LENOX -- Deborah Voigt, dressed in form-fitting glittery black, swept onstage at Tanglewood to a roar of welcome at her first New England recital Tuesday night. She looked like the Merry Widow, or Shelley Winters back in her glamour-puss prime. It took a while for the familiar voice to catch up to the effect of her spectacular new slimmed-down look.
In a group of Schubert songs, Voigt was often merely loud and stiff. She began to open up in some Richard Strauss songs, especially the ecsatic ''Befreit." By the time she arrived at Tchaikovsky, she was really pouring it on, communicating intense emotion through shimmering, refulgent tones. Her pianist, Brian Zeger, played with knowledge and taste, but stayed at background level. In the songs in English after intermission, however, Zeger proved a match for the diva in volume and personality.

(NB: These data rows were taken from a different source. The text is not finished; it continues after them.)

First-principles data

ordered Hg₀.₄Zn₀.₆Se(100) surface (space group Imm2), slab thickness = 8.2 Å by HSE => computed smallest direct gap 2.053 eV
CdZnS2 (space group I-42d), (110) surface, 6.0 Å film by HSE12s => computed smallest direct gap 3.158 eV
CaLaRh₄In₂ (space group P6̄m2) by r²SCAN => lattice constant a 4.550 Å, lattice constant c 9.108 Å, density 8.340 g/cm³, mean distance to the nearest neighbour 2.757 Å, shortest distance between two atoms 2.671 Å
MoMn₂Ga (space group Fm3̄m) by MACE-MPA-0 (machine-learned potential) => longitudinal speed of sound in a polycrystal 6.414 km/s, transverse speed of sound in a polycrystal 3.441 km/s, elastic Debye temperature 484.4 K
lapieite (CuNiSbS₃), (010)-oriented surface, slab thickness = 11.1 Å by r²SCAN => mean distance to the nearest neighbour 2.252 Å, distance between the film's outermost nuclei 9.627 Å, shortest distance between two atoms 2.114 Å
TaIr (space group Pmma) by r²SCAN => density of states within about 0.4 eV of the Fermi level 0.729 states/eV per atom
Ti₁₂Sn₃Pb (space group Imm2) by HSE (remark: doubtful: it includes the strain energy of another functional's geometry) => energy of mixing from Ti3Sn and Ti3Pb in the Cmcm structure 0.216 meV/atom
serrabrancaite (H₂MnPO₅), N dopant on an O site (next to 1 P), 1 of 20 replaced by GGA-PBEsol (remark: not the ground state) => substitution energy 3.84 eV
Ti₄NbGa₃(101) surface (space group I4/mcm), slab thickness = 4.5 Å by SevenNet-0 (machine-learned potential) => surface energy 1.58 J/m²
Mn₂IrRhCo₂Al₂ (space group P4̄m2), neutral Co-on-Al antisite, 32-site supercell, all Δμ = 0 relative to the elemental phases by r²SCAN => formation energy 1.70 eV
TiMnGaC (space group P-6m2), neutral Ti vacancy, 32-atom cell, from the pure elements by HSE (remark: doubtful: it includes the strain energy of another functional's geometry) => formation energy 3.92 eV
IrRhNi₂ (space group I4̄m2) by HSE => density of states within about 0.4 eV of the Fermi level 0.776 states/eV per atom
In₂GaP₂As (space group P3̄m1), Sn dopant on an As site, 1 of 4 replaced by r²SCAN => lattice constant a 3.828 Å, lattice constant c 9.722 Å, mean distance from the doped site to its 6 nearest neighbours 2.986 Å, change in volume per atom 2.302 %
TiV4Pt5 (space group P4/mmm) by r²SCAN => lattice constant a 2.704 Å, lattice constant c 19.46 Å, density 14.32 g/cm³, mean distance to the nearest neighbour 2.702 Å, shortest distance between two atoms 2.698 Å
Cd2ZnS2Te (space group P3m1), In substituting for Cd (next to 4 S), 1 in 8 by r²SCAN => lattice constant a 4.212 Å, lattice constant c 10.48 Å, mean distance from the doped site to its 4 nearest neighbours 2.554 Å, change in volume per atom 1.610 %
RuIr₄(100) surface (space group I4/m), slab thickness = 15.1 Å by MGGAC => density of states within about 0.2 eV of the Fermi level 1.063 states/eV per atom
LiVF6 (space group C2/m), neutral Li vacancy, 32-atom cell, from the pure elements by r²SCAN => formation energy 8.22 eV
CaLa₂Te₃(101̄0) surface (space group P3̄m1), slab thickness = 15.5 Å by r²SCAN => surface energy 0.95 J/m²
MgZn2-type KAg₂(101̄0) surface, slab thickness = 9.9 Å by HSE => work function 2.21 eV
CsMgBr3 (space group P63/mmc), (10-10) surface, 6.5 Å film by evGW0@r²SCAN (remark: doubtful) => computed smallest direct gap 7.685 eV
MgY₂S₃ (space group P3̄m1) by PET-OMAD-S (machine-learned potential) => elastic constant C44 64.25 GPa, Poisson's ratio (Hill average) 0.286, longitudinal speed of sound in a polycrystal 5.867 km/s, transverse speed of sound in a polycrystal 3.210 km/s, elastic Debye temperature 396.1 K
BSe (space group R3m), sheet, 4 layers by PBEsol+D3(BJ) => computed band gap 2.07 eV
Ti₆CoCu₅(010) surface (space group Cmm2), slab thickness = 12.9 Å by HSE => density of states within about 0.2 eV of the Fermi level 0.480 states/eV per atom
PbMn₂Br₆, Cl dopant on a Br site (next to 3 Mn) in a sheet, 1 of 18 replaced by r²SCAN+rVV10 => electron affinity 3.70 eV
PtPd3Bi8 (space group R-3), (0001) surface, 11.7 Å film by PET-OMAD-S (machine-learned potential) => surface energy 0.71 J/m²
Sc₂Zr₂Ti₃MnP₄ (space group Cmm2) by r²SCAN => density 5.034 g/cm³, mean distance to the nearest neighbour 2.629 Å, lattice constant a 7.416 Å, lattice constant b 7.431 Å, lattice constant c 14.24 Å, mean distance from Zr to its 5 nearest neighbours 2.675 Å
TiSiC₂ (space group P3m1) by AM05 => computed widest gap near the Fermi level 1.023 eV, computed gap between filled and empty levels 1.023 eV
W2Mo3 (space group I4/mmm), (110) surface, 8.9 Å film by MVS => computed band gap 0.00 eV
NbRhNi₄ (space group F4̄3m), neutral Nb-site vacancy, calculated in a cell of 24 atoms by GGA-PBEsol (remark: doubtful: two programs disagree under PBEsol) => net spin moment of the cell 0.097 μB
ordered ZrS₁.₇₅Se₀.₂₅ (space group Cm), 2D sheet, 1-layer-thick film by r²SCAN+D3(BJ) => computed band gap 1.37 eV
BaNiGe (space group Pnma) by r²SCAN => density of states within about 0.4 eV of the Fermi level 0.571 states/eV per atom
TiRu₃Al₂(101) surface (space group P4/mmm), slab thickness = 11.4 Å by r²SCAN => work function 4.20 eV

Voigt was superb in a group of Charles Ives songs, singing ''Children's Hour" with tender intimacy and handling the tongue-twisting demands of ''The Circus Band" with aplomb. It was probably a mistake to follow these songs, among America's greatest, with a group by contemporary American composer Ben Moore, who writes in the sugary parlor-ballad style of a century ago, the very thing Ives revolted against.
It was a relief to arrive at William Bolcom: Voigt offered two of his cabaret tunes, including ''George," about a drag queen who chose to sing ''Madama Butterfly" to the wrong sailor. She closed the official program with two Sondheim tunes. ''Losing My Mind" took on operatic dimensions; Voigt's voice is big enough for the emotions, which can't be said for every Broadway stylist who attempts it. ''I Never Do Anything Twice" was a virtuoso exercise in lewd double entendre.
Voigt obliged with two encores, another resplendent Strauss song and an additional and much better Moore song, ''Wagner Roles." There are hilarious references to ''Tristan und Isolde," to Bruennhilde leaping from rock to slippery rock, and even to the little black dress Voigt was once unable to fit into, famously losing a role at Covent Garden. Voigt has no problem making fun of her image, because she herself is the real deal.